When I worked full time, I had limited time to write. I would dream about writing at work, wish I could turn off the 35 children I was trying to teach and tune in to my novel’s characters.

Now, I have ALL day, minus time to job search, which I should be doing more of. I’ll look at my work in progress, then stare at it, then look at Facebook (again) and Twitter (again) and play Mahjong (again). For some new and different procrastination technique, I could figure out the wonders of Google + which I’ve joined. It’s something about circles.

Stress from the job made me want to escape real life. It fed my creative energy and my motivation to dream and do something to hopefully get me out of the need of a “real” job. Now I don’t have that. Might be coming soon, as we run out of money.

I like staying home too much. Our house is small and comfortable, slightly untidy and lived in. I like hiding away, especially in this hellish summer heat. It doesn’t bother me if the only time I open the door is to get the mail or take the trash out. We go to church on Sunday. Isn’t that enough out for a introverted dork like myself? Well, maybe not.

There were other good things about my job. I loved the kids-a few at a time. And I did have some good times with whole classes and I think one or two kids actually learned something, even if it didn’t show up on the AIMS test. I worked with some good people, too. People I will miss.

The structure the job gave my day was useful. I’m a “whatever, whenever” kind of gal. I’ll go to sleep whenever, day or night, cook food whenever. Write whenever, wear whatever when I’m hanging around home. Working told me “If you want to write, you have to do it between these hours, and no, you can’t stay up until two just because your muse wants to.” So, I wrote during those hours. I needed to. My sanity depended on it. And that’s not much of an overstatement.

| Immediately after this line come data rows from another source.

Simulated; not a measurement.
{"formula": "Ba2CaS3", "space_group": "Immm", "property": "band gap", "method": {"name": "HSE06, without phonons or spin–orbit coupling, but for the values that name the coupling", "program": "dft", "known_error": "In our tests on 150 semiconductors to which it gave 1 to 4 eV, HSE06 missed the measured gap by 0.3 eV on average, and was up to about 1 eV too narrow in ionic ones."}, "notes": ["Coordinates of k are in the reciprocal axes of the conventional cell."], "structure": {"cell": {"a": 4.321, "b": 6.219, "c": 13.119}, "sites": [["Ba", "4i", 0, 0, 0.3318], ["Ca", "2a", 0, 0, 0], ["S", "2d", 0.5, 0, 0.5], ["S", "4j", 0.5, 0, 0.1497]], "relaxed_in": "r²SCAN+rVV10", "starting_structure": "a calculated one from the Alexandria database"}, "values": {"band_gap_eV": 3.11, "gap_type": "indirect", "valence_top_at": "Γ", "conduction_bottom_at": "zone-boundary point k = (0, 0, 1)", "least_direct_gap_eV": 3.21, "least_direct_gap_at": "zone-boundary point k = (0, 0, 1)", "band_gap_with_spin_orbit_eV": 3.07}, "ground_state": {"method": "r²SCAN+rVV10", "program": "dft", "energy_above_hull_meV_per_atom": 62, "band_gap_eV": 2.5, "magnetic_order": "none"}, "notes_on_the_results": {"notes": ["The gap with spin–orbit coupling is HSE06's, less the 0.04 eV that the coupling takes from the gap in r²SCAN on this structure."]}, "run_times": {"this_property": ["HSE06 single point with band energies (6 atoms, 48 k-points, bands at 7 k-points): 11 s on 16 vCPUs (Intel Xeon).", "r²SCAN single point, 2 runs (6 atoms): 7 s (48 k-points) and 12 s (240 k-points) on 4 vCPUs (Intel Xeon).", "r²SCAN single point with band energies, 2 runs (6 atoms, 48 k-points): 8 s (bands at 25 k-points) and 16 s (bands at 78 k-points) on 4 vCPUs (Intel Xeon).", "r²SCAN+SOC single point with band energies (6 atoms, 48 k-points, with a search for the band edges over many further k-points): 13 s on 16 vCPUs (Intel Xeon).", "Together these used 9.3 vCPU-minutes.", "Of these, the runs added for a study of the band edges with spin–orbit coupling (methods run: r²SCAN, r²SCAN+SOC) used 6.3 vCPU-minutes.", "A calculation may also rest on runs that weren't added for it."]}}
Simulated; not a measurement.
{"formula": "Cs2SnBr2F4", "space_group": "I4/mmm", "property": "refractive index and optical absorption", "method": {"name": "r²SCAN+rVV10 by independent particles, moved to HSE06's gap, without excitons, local fields, phonons or spin–orbit coupling", "program": "dft", "known_error": "In our tests on 54 crystals with direct gaps over 1.2 eV, it missed the refractive index measured below the gap by 3% on average, while Abbe numbers were about a quarter too high, and absorption near the edge was often only half the measured."}, "notes": ["The onsets rest on HSE06's gap, which is too narrow in such halides, and leave out excitons, which lower a real edge and so take back part of that error. In our tests on five, that gap lay from 1.5 eV under the measured edge of absorption to 0.3 above it.", "The remaining notes are on the crystal's structure and ground state.", "The gap of a halide in r²SCAN+rVV10 is typically 25 to 35% too narrow, by our tests.", "With spin–orbit coupling a gap in r²SCAN+rVV10 is usually too narrow, so it needn't be nearer the real one than the gap without."], "caution": "Some of these results are doubtful; see the notes after them.", "values": {"refractive_index_at_long_wavelengths": 1.65, "electronic_permittivity": 2.73, "refractive_index_at_589_nm": 1.67, "refractive_index_at_589_nm_by_polarisation": {"across c": 1.63, "along c": 1.75}, "birefringence_at_long_wavelengths": 0.105, "birefringence_at_589_nm": 0.119, "abbe_number": 44, "onset_of_direct_absorption_at_1_per_μm_eV": 5.25, "onset_above_band_gap_eV": 0.4, "onset_of_direct_absorption_at_10_per_μm_eV": 5.75, "direct_absorption_at_589_nm_per_μm": 0, "efficiency_of_an_ideal_solar_cell_0.5_μm_thick_by_direct_absorption_percent": 0.0}, "structure": {"cell": {"a": 7.182, "c": 8.587}, "sites": [["Cs", "4d", 0, 0.5, 0.25], ["Sn", "2a", 0, 0, 0], ["Br", "4e", 0, 0, 0.2986], ["F", "8h", 0.1959, 0.1959, 0]], "relaxed_in": "r²SCAN+rVV10", "starting_structure": "a calculated one from the Alexandria database"}, "ground_state": {"method": "r²SCAN+rVV10", "program": "dft", "energy_above_hull_meV_per_atom": 45, "magnetic_order": "none"}, "notes_on_the_results": {"notes": ["Every transition is moved up by 0.82 eV, which makes the least direct gap 4.85 eV, as in HSE06. That is also its band gap.", "The transition across r²SCAN+rVV10's least direct gap, at Γ, is forbidden or nearly so: its Kane energy 2|p|²/m is under 0.01 eV. The first transition at that point whose mean Kane energy is 1 eV or more lies 0.32 eV higher.", "Direct absorption that is under 1 per μm, but can still matter in a thick piece, begins at the least direct gap of 4.85 eV.", "Some polarisation reaches 1 per μm at 5.21 eV, and at 5.45 eV all of them do, a spread of 0.24 eV. By axis, it is first reached at 5.21 eV across c and 5.45 eV along c.", "Up to 12 eV, the mean ε₂, smoothed by 0.1 eV, has peaks of 1.9 at 6.4 eV, 0.69 at 7.7 eV and 4.8 at 9.8 eV.", "Spin–orbit coupling, which is left out, narrows the least direct gap by 0.12 eV, and may move the onsets by as much."]}, "run_times": {"this_property": ["HSE06 single point with band energies (9 atoms, 3×3×3 k-mesh, bands at 3 k-points): 6 s on 16 vCPUs (Intel Xeon).", "r²SCAN+rVV10 single point with independent-particle optics (9 atoms, 72 k-points, 36-point k-mesh for the optics, 78 bands, k·p interpolation between the k-points): 43 s on 4 vCPUs (Intel Xeon).", "r²SCAN+rVV10 single point with independent-particle optics (9 atoms, 72 k-points, 1 k-point for the optics, 21 empty bands): 26 s on 4 vCPUs (Intel Xeon).", "Together these used 6.2 vCPU-minutes."]}}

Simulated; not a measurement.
{"formula": "Pr2SiO4(CN2)", "space_group": "P-1", "property": "Bader charges", "method": {"name": "r²SCAN, with Bader's analysis of the density", "program": "our DFT code", "known_error": "In our tests on ten compounds of lanthanides with 4f in the core, our DFT code's charge on the lanthanide was 0.03 to 0.08 e higher than VASP's, and no other element's differed by more."}, "notes": ["A Bader charge is not an oxidation state: in a salt it's usually smaller, and in an alloy it also counts how the atoms share the space.", "Our own script averages the atoms' charges, and gives any maximum of the density on a bond between two like atoms of a non-metal or metalloid to those atoms.", "The remaining notes are on the crystal's structure and ground state.", "Pr is calculated as trivalent, with its 4f electrons held in the core, so their moment and levels are left out. Its PAW file is pslibrary's, regenerated with an added f projector that was set by agreement with VASP.", "Pr's filled 4f level can really lie above the anions' bands, and narrow the gap greatly.", "The gap in r²SCAN is usually too narrow, unless a real 4f level lies inside it."], "values": {"mean_charges_e": {"Pr": 2.28, "Si": 3.3, "C": 1.74, "O": -1.59, "N": -1.63}, "mean_basin_volumes_Å3": {"Pr": 17.1, "Si": 2.8, "C": 6.3, "O": 15.0, "N": 16.5}}, "structure": {"cell": {"a": 6.485, "b": 6.746, "c": 6.784, "alpha": 86.23, "beta": 72.9, "gamma": 74.18}, "sites": [["Pr", "2i", 0.0455, 0.1786, 0.2149], ["Pr", "2i", 0.4362, 0.2637, 0.6696], ["Si", "2i", 0.457, 0.7988, 0.8126], ["C", "2i", 0.0637, 0.6786, 0.3052], ["O", "2i", 0.2252, 0.9836, 0.8852], ["O", "2i", 0.3632, 0.1111, 0.372], ["O", "2i", 0.3866, 0.6333, 0.697], ["O", "2i", 0.4116, 0.2728, 0.0182], ["N", "2i", 0.0217, 0.4334, 0.76], ["N", "2i", 0.1407, 0.7979, 0.3735]], "relaxed_in": "r²SCAN", "starting_structure": "a calculated one from the Materials Project"}, "ground_state": {"method": "r²SCAN", "program": "our DFT code", "energy_above_hull_meV_per_atom": 0, "magnetic_order_without_4f_moments": "none"}, "run_times": {"this_property": ["Our DFT code, r²SCAN single point with Bader charges (20 atoms, 150 k-points): 28 s on 16 vCPUs (AMD EPYC)."]}}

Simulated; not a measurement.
{"formula": "BaZnGa6", "space_group": "P4/mmm", "property": "plasma frequency and Fermi velocity", "method": {"name": "r²SCAN", "program": "The DFT code and BoltzTraP2 26.3.1", "known_error": "In our tests on 28 metals, its plasma frequencies missed the measured ones by 13% in the median and were mostly too high, most of all in the magnets Fe and FeSn, at 1.7 and 2.6 times the measured."}, "notes": ["BoltzTraP2 interpolated the bands from 5220 irreducible k-points. The sums over the Fermi surface are at 300 K, without spin–orbit coupling. The plasma frequency is Drude's, unscreened. All electrons are taken to have one mean free path λ, which isn't calculated. Correlations that make electrons heavier are left out."], "structure": {"cell": {"a": 4.592, "c": 7.808}, "sites": [["Ba", "1a", 0, 0, 0], ["Zn", "1b", 0, 0, 0.5], ["Ga", "2h", 0.5, 0.5, 0.165], ["Ga", "4i", 0, 0.5, 0.3321]], "relaxed_in": "r²SCAN", "starting_structure": "a calculated one from the Alexandria database"}, "values": {"plasma_frequency_eV": 5.24, "rms_fermi_velocity_1e5_m_per_s": 9.51, "resistivity_times_mean_free_path_1e-16_ohm_m2": 18.1, "lowest_plasma_frequency_eV": 3.55, "highest_plasma_frequency_eV": 5.91, "resistivity_times_mean_free_path_along_best_axis_1e-16_ohm_m2": 15.0, "resistivity_times_mean_free_path_along_worst_axis_1e-16_ohm_m2": 31.6}, "ground_state": {"method": "r²SCAN", "program": "dft", "energy_above_hull_meV_per_atom": 0, "magnetic_order": "none"}, "notes_on_the_results": {"notes": ["The plasma frequency is 5.91 eV in the ab plane and 3.55 along c, with a root mean square of 5.24. On their own k-mesh, these sums have 0.24 states per eV and atom at the Fermi level.", "The resistivity times λ is 15.0 × 10⁻¹⁶ Ω m² in the ab plane and 31.6 along c, with a harmonic mean of 18.1."]}, "run_times": {"this_property": ["r²SCAN single point with band energies, 2 runs (8 atoms, 294 k-points): 17 s (bands at 54 k-points) and 23 s (bands at 128 k-points) on 4 vCPUs (AMD EPYC).", "r²SCAN single point with band energies, 10 runs (8 atoms, 294 k-points): from 11 s (bands at 300 k-points) to 50 s (bands at 2,610 k-points) on 16 vCPUs (AMD EPYC), summing to 3.8 min.", "BoltzTraP2, band interpolation and Boltzmann transport, 5 runs (8 atoms): from 7 s (4 bands, 54 irreducible k-points) to 37 s (5 bands, 1,969 irreducible k-points) on 4 vCPUs (AMD EPYC), summing to 74 s.", "BoltzTraP2, band interpolation and Boltzmann transport (8 atoms, 5 bands, 5,220 irreducible k-points): 2.2 min on 32 vCPUs (Intel Xeon).", "Together these used 2.3 vCPU-hours."]}}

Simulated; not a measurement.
{"formula": "Mg3RhGa3", "space_group": "C2/m", "property": "orbital make-up of the electronic states", "method": {"name": "r²SCAN, with Löwdin's projections of the states", "program": "our DFT code", "known_error": "In our tests on 61 crystals, our DFT code and VASP agreed within 0.05 eV on a centre and 1 point on a share nine times in ten, but another choice of orbitals often changes a share by 10 to 60% of itself, and typically moves a centre by 0.1 eV, or by 0.3 for an early metal's d and 0.7 for a metal's p."}, "notes": ["Our DFT code projects the states on free atoms' orbitals, made orthogonal by Löwdin's method, and our own script averages over energy, so counts and shares are approximate.", "A shell's centre is the mean energy of the middle 80% of its filled states, over all its element's atoms, and its marks are the means around their 10% and 90% points. Its count includes its share of the bonds, so a formally empty shell has one too.", "Energies are from the Fermi level, and states are counted down to −12 eV, or −17 for Ga 4s and Ga 4p. A shell may have gaps between its marks, so its centre is a mean and needn't be a level. Weight in a distant band can pull a mark far out, and the centre too.", "Densities of states are of both spins, and are converged to about 5%, except beside narrow peaks and in dips. Those at the Fermi level are averaged over about 0.1 eV, so beside a steep edge they take in its tail.", "The rest of the states lies in shells that aren't named, such as most elements' outer s, or in no orbital, as between the atoms. Most metals' empty p shells aren't projected on, so their neighbours' counts and shares take in part of that weight."], "structure": {"cell": {"a": 10.024, "b": 3.687, "c": 14.425, "beta": 106.69}, "sites": [["Mg", "4i", 0.0091, 0, 0.375], ["Mg", "4i", 0.1186, 0, 0.9216], ["Mg", "4i", 0.2513, 0, 0.2413], ["Rh", "4i", 0.2753, 0, 0.6224], ["Ga", "4i", 0.3566, 0, 0.4699], ["Ga", "4i", 0.3917, 0, 0.9238], ["Ga", "4i", 0.4765, 0, 0.7729]], "relaxed_in": "r²SCAN", "starting_structure": "a calculated one from the Alexandria database"}, "values": {"filled_shells": {"Rh 4d": {"electrons_per_atom": 8.7, "centre_eV": -2.55, "lower_mark_eV": -4.2, "upper_mark_eV": -1.2}, "Ga 4s": {"electrons_per_atom": 1.4, "centre_eV": -6.44, "lower_mark_eV": -9.1, "upper_mark_eV": -2.1}, "Ga 4p": {"electrons_per_atom": 2.7, "centre_eV": -2.97, "lower_mark_eV": -6.7, "upper_mark_eV": -0.6}}, "states_at_the_fermi_level_per_eV_per_atom": 0.34, "mean_states_per_eV_per_atom_in_ranges_from_the_fermi_level": {"−1.5 to 0 eV": 0.43, "−0.3 to 0 eV": 0.35, "0 to 0.3 eV": 0.33, "0 to 1.5 eV": 0.3}, "shares_at_the_fermi_level_percent": {"Ga 4p": 58, "Rh 4d": 17, "Ga 4s": 8, "the rest": 17}, "states_at_the_fermi_level_per_eV_per_atom_of_its_element": {"Rh 4d": 0.41, "Ga 4s": 0.059, "Ga 4p": 0.46}}, "ground_state": {"method": "r²SCAN", "program": "our DFT code", "energy_above_hull_meV_per_atom": 55, "magnetic_order": "none"}, "notes_on_the_results": {"notes": ["Within 1.5 eV of the Fermi level the density of states, per eV and atom and averaged over about 0.1 eV, is highest (0.56) at −1.35 eV. Within 1.5 eV of the Fermi level it is lowest (0.28) at +1.00 eV."]}, "run_times": {"this_property": ["Our DFT code, r²SCAN single point with density of states (14 atoms, 10×10×10 k-mesh, 19×19×19 k-mesh for the density of states): 2.9 min on 16 vCPUs (AMD EPYC)."]}}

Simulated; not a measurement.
{"formula": "TiV4Mn5", "space_group": "P4/mmm", "property": "Bader charges", "method": {"name": "r²SCAN, with Bader's analysis of the density", "program": "our DFT code", "known_error": "In our tests on over 100 crystals, our DFT code's and VASP's mean charges of an element differed by 0.01 e in the median, and by about 0.3 e at most, in perchlorates, where our DFT code's match a calculation with all the electrons."}, "notes": ["Sites are numbered by element in the order of the structure's list, and are given only where an element's atoms differ by 0.05 e or more.", "A Bader charge is not an oxidation state: in a salt it's usually smaller, and in an alloy it also counts how the atoms share the space.", "Our own script averages the atoms' charges, and gives any maximum of the density on a bond between two like atoms of a non-metal or metalloid to those atoms.", "Electrons between the atoms, as in an electride, count as an atom's unless the density has a maximum there.", "The remaining notes are on the crystal's structure and ground state.", "r²SCAN can give a metal moments that are too large, or that the real one lacks, and can choose the wrong order.", "r²SCAN's large moments on V made several metals' volumes over 5% too large in our tests."], "structure": {"cell": {"a": 2.968, "c": 14.949}, "sites": [["Ti", "1a", 0, 0, 0], ["V", "2g", 0, 0, 0.2005], ["V", "2g", 0, 0, 0.4003], ["Mn", "1d", 0.5, 0.5, 0.5], ["Mn", "2h", 0.5, 0.5, 0.1066], ["Mn", "2h", 0.5, 0.5, 0.3021]], "relaxed_in": "r²SCAN", "starting_structure": "a calculated one from the Open Quantum Materials Database"}, "values": {"mean_charges_e": {"Ti": 1.11, "V": 0.61, "Mn": -0.71}, "charges_of_unlike_sites_e": {"Mn1": -0.6, "Mn2": -0.89, "Mn3": -0.59}, "mean_basin_volumes_Å3": {"Ti": 10.5, "V": 11.4, "Mn": 15.2}}, "ground_state": {"method": "r²SCAN", "program": "our DFT code", "energy_above_hull_meV_per_atom": 0, "magnetic_order": "ferrimagnetic"}, "run_times": {"this_property": ["Our DFT code, r²SCAN single point with Bader charges (10 atoms, 676 k-points, spin-polarised): 95 s on 4 vCPUs (AMD EPYC)."]}}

My husband works nights and his four workdays vary every week. He doesn’t sleep for six or seven or eight hours straight. He’ll get up late morning, go back to bed in the afternoon and wake up again in the evening. That doesn’t help either one of us. About the only regular thing we’ve been doing is watching the Diamondbacks in the evening.

I need external expectations to help me be productive and I don’t really like that. I’m kind of wishing I could come up with a series of gigs to make money, different jobs to challenge my mind, meet new people and learn new skills. But if I can’t structure myself to be productive, I’m setting myself up for trouble and failure.

Or possibly, as far as my novel goes, maybe I’m scared to finish it and put it out there for e-sale or to be rejected by agents. Maybe I’m afraid it will be good and I’ll have succeeded at something and make a little money and be compelled to do it again.

I have the time I dreamed of. Now, I have to learn to be productive and use it wisely.